Ecuador | At least ten dead in clashes in a prison

(Quito) At least ten people were killed Friday in clashes between inmates in a prison in the Ecuadorian capital Quito, we learned from official sources.


“There are ten confirmed deaths” in Pichincha 1 prison, the prison administration (SNAI) said on WhatsApp.

A previous toll reported nine deaths.

The inmates killed, who do not have gun or knife wounds, were “apparently strangled”, Police General Victor Herrera told reporters.

The general in charge of security in Quito specified that the security forces had brought the situation under control.

The prosecutor’s office “will open an investigation,” the prosecution had previously announced on Twitter.
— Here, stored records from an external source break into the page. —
Approximate values from a learned model for real and hypothetical materials (not first-principles results).

ML-r²SCAN+U shifted to the HSE06 gap run on Sn5SF11 (P1) finished: refractive index at 589 nm = 1.89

| formula | space group | case | method | remark | result |
|---|---|---|---|---|---|
| Ge0.9375Sn0.0625/ZnS0.625Se0.1875Te0.1875 on Si0.75Ge0.25(001) | - | - | ML-HSE06+SOC | this method failed a lab check | conduction-band offset (ZnS0.625Se0.1875Te0.1875 minus Ge0.9375Sn0.0625) 0.1 eV |
| rhombohedral TlBiTe2(0001) on a cubic Ge(110) substrate | - | - | ML-r²SCAN+rVV10 with HSE06 band edges | - | valence-band offset (TlBiTe2 minus Ge) -0.4 eV |
| Sr3CaPdO6 | R-3c | at 300 K | ML-r²SCAN | - | isotopically pure lattice thermal conductivity 6 W/(m·K) |
| triclinic ZnCdGa2N2O2 | P-1 | - | ML-r²SCAN | - | high-frequency dielectric constant ε_∞ (r2SCAN) 5.2 |
| Cd(0001) on TaC(001) | - | - | ML-r²SCAN+rVV10 | this method failed a lab check | separation work 1.1 J/m^2 |
| tetragonal Cu15Sn5S8O12 | P4/mmm | - | ML-GGA-PBEsol | - | ρ(300 K) 81 μΩ cm |
| cubic CoSi2(111)/tetragonal BaO2(001) | - | - | ML-r²SCAN+rVV10 | this method failed a lab check | ideal work of separation (W_sep) 1.8 J/m^2 |
| a-Sn13In7Te4Se76 | - | - | ML-r²SCAN | a learned potential made the glass | ε_s 14 |
| interface between largely disordered Al3Pt and amorphous ZrO2, with 2 interfacial O atoms per nm² | - | - | ML-r²SCAN | a learned potential made the glass | W_sep (unrelaxed) 3.2 J/m^2 |
| P-3m1 Ho2O2Se(0001) on R-3c CaCO3(21-34) | - | - | ML-r²SCAN+rVV10 with HSE06 band edges | 4f levels left out | valence-band offset (Ho2O2Se minus CaCO3) 2.8 eV |
| a-(Sc2O3)0.283(Al2O3)0.291(SiO2)0.425 | - | - | ML-r²SCAN | a learned potential made the glass | ε_s 10 |
| monoclinic FeC2O4 (012) surface | P2_1/c | - | ML-r²SCAN+U | - | surface energy γ 0.3 J/m^2 |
Estimates, from a fitted model

Thanks — so Sr2Ru0.1Fe0.9O4 has an ML-estimated Debye temperature Θ_D of 440 K, right?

# Estimates from a network trained on simulations

Within ML-DFT-r2SCAN, In$_2$AlSb$_6$P$_3$O$_{18}$ (P1) is found to have a heat of formation of -1.84 eV/atom. Within ML-DFT-r2SCAN, InGeIS (P-6m2) is found to have a r2SCAN-calculated ε$_{inf}$ of 11.0. A vacant Se site in Mo$_2$WMgSe$_6$ (Imm2) was studied in ML-DFT-HSE06 (remark: further charges may be stable), where its (1-/0) thermodynamic transition level above the valence band edge equals 1.01 eV. Within ML-DFT-r2SCAN, InP(110) with a ScAs overlayer is found to have an interfacial energy of 0.44 J m-2.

Learned estimates of DFT results for materials that may not exist (not calculations):

monoclinic MgMoO4 (magnesium molybdate) [P2_1/c] | ML-DFT-r2SCAN | electron effective mass m* 5 m_0
orthorhombic In1 Na2 O8 P1 W1 [Ibca] | ML-DFT-r2SCAN | electron effective mass m* 2.5 m_0
cubic tantalum thallium sulfide TaTlS8 [Pm-3m] | ML-DFT-r2SCAN | electron effective mass m* 1.2 m_0
monoclinic At1 K1 O6 Sb1 [C2/c] | ML-DFT-r2SCAN | electron effective mass m* 1.6 m_0
monoclinic C13H16O3Si [Cc] | ML-r2SCAN+rVV10 | electron effective mass m* 7 m_0
orthorhombic Ba1 Mn1 O1 Se1 [Pnma] | ML-DFT-r2SCAN | electron effective mass m* 0.7 m_0
trigonal Cd(OH)Br (cadmium hydroxybromide) [P-3m1] | ML-r2SCAN+rVV10, without spin-orbit coupling, over all directions | electron effective mass m* 0.3 m_0
C10Na13N5O4 [P21] | ML-r2SCAN+rVV10 | electron effective mass m* 2.3 m_0
cubic cesium potassium molybdenum chloride Cs2KMoCl6 [Fm-3m] | ML-r2SCAN+U+rVV10 | electron effective mass m* 1.3 m_0
Cu2Ta4O11 [Cc] | ML-r2SCAN+U | electron effective mass m* 1.6 m_0
tetragonal Mn1 O6 Ru1 Sb1 [P4_2nm] | ML-r2SCAN+U | electron effective mass m* 5 m_0
orthorhombic potassium lithium scandium arsenide K2LiScAs2 [Ibam] | ML-r2SCAN+rVV10 | electron effective mass m* 1.8 m_0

Formula & Symmetry & System & Theory & Remark & Result \\
\hline
Zr3Ta3BC4 & Pmmm & - & ML-r²SCAN & - & bulk modulus B$_0$ 244 GPa \\
a-Si$_{26}$Te$_{62}$Se$_{12}$ & - & - & ML-r²SCAN & a learned potential made the glass & static dielectric constant 11.9 \\
Be$_7$GeN$_6$ & Pmm2 & (0 1 0) surface & ML-r²SCAN & - & ionisation energy 5.57 eV \\
CsPN$_2$ & C2/c & (2 0 $\bar{1}$) surface & ML-r²SCAN & - & surface energy σ 0.23 J/m² \\
CoMn$_4$ & P6$_3$/mmc & (0001) surface & ML-r²SCAN+rVV10 & - & surface energy σ 2.13 J/m² \\
P in Rh at 650 K & - & - & ML-r²SCAN & - & GB segregation free energy -1.47 eV \\
ZrRhSn & Cm & - & ML-HSE06 & - & predicted energy band gap 0.46 eV \\
Sm$_6$Bi$_5$S & C2/m & - & ML-r²SCAN+rVV10 & - & shear modulus of elasticity 38.0 GPa \\
InSe(0001) (P6$_3$/mmc) with a monoclinic HgCdO$_2$(100) overlayer & - & - & ML-r²SCAN+rVV10 & this method failed a lab check & work of separation 0.33 J/m² \\
TiFeRuSi & F-43m & Al on Si's site & ML-HSE06 & further charges may be stable & (1−/0) charge transition level above the VBM 0.00 eV \\
Ca$_3$PBr$_3$ & Pm$\bar{3}$m & - & ML-r²SCAN+rVV10 & - & shear modulus of elasticity 27.8 GPa \\
3C-SiC(001) contacted by Ag & - & - & ML-r²SCAN with HSE06 band edges & this method failed a lab check & n-SBH 0.50 eV \\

Images posted on social media showed a helicopter flying over the prison, located in the north of the capital.

This violence comes a few hours after the transfer by the prison authorities of a feared gang leader, named Bermudez, from this prison to another penitentiary center of high security, in the large port city of Guayaquil.

Another gang leader was also transferred the same day from another prison to Guayaquil.

Announcing in the morning this isolation measure aimed at those who seek to “create chaos”, Ecuadorian President Guillermo Lasso had released photos of the operation.

Detention centers across the country are the scene of recurring violence between rival gangs. Since February 2021, there have been eight massacres in these prisons and 400 inmates killed, most of them dismembered and burned.

The latest violence dates back to November 8, when eight inmates died in El Inca prison.

In early November, the government began transferring 2,400 detainees, triggering a violent offensive by criminal gangs linked to drug trafficking. These illegal groups carried out car bomb attacks near gas stations and police barracks and provoked shootings.

Eight people, including five police officers, died in these attacks in Guayaquil, a strategic port city for the transport of drugs to the United States and Europe, which has become a stronghold of rival drug trafficking mafias.